In following an extension course on quantum field theory, a problem popped up that my TAs couldn't quite explain to my satisfaction. I suspect the answer is really simple, so I hope somebody with a mathematical background can elucidate.
What is given is as follows:
- A field variable $\phi$ can be rewritten into another field variable, $\phi'$ arbitrarily.
- The boundary conditions do not contribute, when integrating by parts.
Given the above and some arbitrary expression $F$, the following should allegedly hold: \begin{align} \int [d\phi]\frac{\delta F}{\delta\phi}=0 \end{align} where the square around the measure absorbs any constants from the measure that may appear (so we normalise any expression to have no constants and only the relevant parts).
The argument the TAs made is that by the above, also \begin{align} \int [d\phi']\frac{\delta F}{\delta\phi'}=0. \end{align}
Expanding $\phi'$ around $\phi$, we must argue that the leading order coefficient in the series expansion must vanish, the other coefficients are zero since a second order variation is "doubly infinitesimal" and thus vanishing.

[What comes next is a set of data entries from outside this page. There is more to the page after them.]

Simulation summary

HSE predicts that chalcopyrite CuGaTe2 (I-42d) has a computed band-gap energy of 1.33 eV. Experiment gives it a band gap of 1.23 eV (chalcopyrite).
r²SCAN predicts that LaFeSi (P4/nmm) has a V/N of 20.6 Å^3/atom.
derived from AMSET without the carriers' screening of phonons (r2SCAN's bands fitted to HSE06's, with spin-orbit coupling), and from the phonons' Boltzmann equation (r2SCAN+rVV10) gives zinc-blende beryllium polonide (F-43m, #216) a figure of merit zT at 600 K and optimal electron doping, with κl scaled from its 300 K value of 0.0871.
r²SCAN gives Na5GaGe2 (P2_1/m, #11) a shear elastic modulus of 12 GPa and a Young's modulus (Y) of 31 GPa.
the bands' velocities (r2SCAN, with PBEsol's spin-orbit correction) predicts that B2 IrAl has an unscreened plasma frequency ωp from the r²SCAN functional of 3.97 eV.
HSE predicts that Ba3P4 (Fdd2) has a computed band-gap energy of 1.11 eV.
DD-r2SCANH with spin-orbit coupling gives chalcopyrite magnesium germanium phosphide a computed band-gap energy of 2.25 eV. As measured, MgGeP2 (sphalerite, F-43m) has a band gap of 2.0 eV.
r2SCAN+rVV10 gives glaserite-type Tl2MoO4 (P-3m1) a magnetic moment per atom of 0.00 μ_B/atom.
r²SCAN gives La3Te4 (I-43d, #220) a bulk modulus B of 54 GPa. In the lab, it shows a bulk modulus of 50 GPa (experimental value quoted in Table 1).
HSE gives Mg6SiO8 (Fm-3m, #225) a computed lowest direct bandgap of 6.86 eV.
HSE gives Mg4TeSe3 (Pmn2_1, #31) a computed band-gap energy of 3.49 eV.
r²SCAN predicts that Na3V4O12 (P1, #1) has a formation energy per atom of -2.34 eV/atom.
HSE gives AuSiP (R3m, #160) (carriers: holes) a non-SOC HSE06 hole mass mh along the lowest-mass direction of 0.12 mₑ, a HSE06 hole effective mass along the heaviest direction without SOC of 1.59 mₑ, an assured hole density-of-states effective mass (HSE06, without SOC) of 2.96 mₑ, a valence band complexity factor Nv*K* from HSE06 without spin-orbit coupling of 35.3, an assured valence-band Fermi surface complexity factor Nv*K* from HSE06 without spin–orbit interaction of 34.9 and a minimum vertical VB1–VB2 splitting near the valence band edge (HSE06, no SOC) of 0.00 eV.
r²SCAN gives Fe3Ni13 (P-6m2, #187) a V/N of 10.8 Å^3/atom.
r²SCAN predicts that La3ZnO (Imma, #74) has an electrical resistivity of a square nanowire 8 nm wide at 300 K (r2SCAN, with any SOC correction) of 108.6 μΩ cm, a Drude momentum relaxation time of electrons at 300 K in r2SCAN, with any spin-orbit coupling correction included of 6.0 fs, a r2SCAN Ziman electron-phonon resistivity at 77 K, SOC-corrected where applicable of 19.63 μΩ cm, a plasma frequency (r2SCAN, with any SOC correction) of 2.97 eV, a (1/ρ)(dρ/dT) of the phonon-limited resistivity at 300 K in r2SCAN with any SOC correction of 0.348 % per K and a ratio of the largest to the smallest principal resistivity of 1.13.
HSE predicts that ZnRe2O8 (zinc perrhenate) (P-3m1, #164) has a computed band-gap energy of 5.46 eV.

But I don't consider this a satisfactory explanation. I've been looking at Zee, Quantum Field Theory in a Nutshell, which does gloss over it, but I'm still confused:
How does the measure change?
Locality of $\phi$ appears to dictate whether the 'derivative chain rule' applies. But these locality properties are not declared initially, and I'm not sure what the considerations are to determine it. What I'm getting at is whether \begin{align} \frac{\delta}{\delta\phi(x)} = \int d^d y \frac{\delta\phi(y)}{\delta \phi(x)} \frac{\delta}{\delta \phi(y)} \end{align} for example, with/without the integral over some $y$.